The problem is that I can not use the command ALTER TABLE ... REPLACE COLUMN with partitioned parquet tables.

It is works well for textfile format (partitioned or not) and only for non-partitioned parquet tables.

I've tried to replace column but this is the result:

hive> ALTER TABLE db_test.mytable REPLACE COLUMNS(name String);
FAILED: Execution Error, return code 1 from org.apache.hadoop.hive.ql.exec.DDLTask.
Replacing columns cannot drop columns for table db_test.mytable. 
SerDe may be incompatible

I've thought about some solutions, but none of them fits my scenario:

First
- [Optional] Convert the table in external.
- Delete the table.
- Re-create the table with the fields that I want.
- MSCK REPAIR TABLE to add HDFS partitions.
- [Optional] Convert back to managed table.

Second
- Create temporary table as selection of the original table with the fields that I choose.
- Delete the original table.
- Rename the temporary table to the original name.
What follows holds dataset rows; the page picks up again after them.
Neural-network predictions for possibly hypothetical materials (not first-principles results):

compound  space group  method  reflectance (λ = 450 nm) [%]
ordered Nb<sub>2</sub>In<sub>0.5</sub>Ga<sub>0.5</sub>Rh<sub>5</sub>  #55  ML-r2SCAN  61.5
GaCr<sub>3</sub>Zn<sub>2</sub>  #166  ML-r2SCAN  53.1
Ga<sub>12</sub>Nb<sub>3</sub>Mg<sub>8</sub>Nd  #139  ML-r2SCAN  58.0
LaInPd2Al  P4/nmm  ML-r2SCAN  43.0
Ni<sub>5</sub>B<sub>2</sub>Mo<sub>15</sub>S<sub>20</sub>  #225  ML-r2SCAN  43.7
Cu8Ni  I4/mmm  ML-r2SCAN  60.3
ordered LaMg<sub>2</sub>Al<sub>1.5</sub>Ga<sub>0.5</sub>  #12  ML-r2SCAN  59.4
AlPdN2  P63/mmc  ML-r2SCAN  31.8
Pt<sub>2</sub>Ir<sub>3</sub>La<sub>5</sub>Sr<sub>20</sub>  #87  ML-r2SCAN  45.2
SnAl<sub>3</sub>Ba<sub>2</sub>  #8  ML-r2SCAN  51.4
LaPd3As2  C2/m  ML-r2SCAN  42.4
ZnRh<sub>31</sub>  #28  ML-r2SCAN  76.9
NbTi3Co2  R-3  ML-r2SCAN  56.4
In<sub>3</sub>Al<sub>6</sub>Sr<sub>2</sub>  #189  ML-r2SCAN  67.3
Sr6In5Sn  Immm  ML-r2SCAN  57.4
Co<sub>2</sub>Cr<sub>4</sub>SiC<sub>2</sub>  #147  ML-r2SCAN  51.1
Pt<sub>5</sub>Ga<sub>5</sub>Sm<sub>2</sub>  #147  ML-r2SCAN  45.8
Bi<sub>3</sub>Te<sub>2</sub>Se  #164  ML-r2SCAN+rVV10  69.3
Mg<sub>3</sub>Ca  #194  ML-r2SCAN  75.8
GaBi<sub>2</sub>Au<sub>2</sub>  #166  ML-r2SCAN+rVV10  77.8
Zn<sub>9</sub>Au<sub>2</sub>Ba<sub>3</sub>  #71  ML-r2SCAN  54.9
TbRu2Ge2  I4/mmm  ML-r2SCAN  40.4
LaN2  I4/mmm  ML-r2SCAN  37.1
Ag<sub>4</sub>Pt<sub>2</sub>Ba  #139  ML-r2SCAN  45.0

Both options affect my process because I would lose the statistics of my table. This table is consumed with MicroStrategy by Impala and I need to mantain the statistics.
In addition, the second solution is bad with very large data tables.

   

Any suggestions?
Thanks in advance.

1

1 Answers

0
votes

You can use first method and then run

hive> anayze table <db_name>.<table_name> compute statistics;

to compute all the statistics of the table.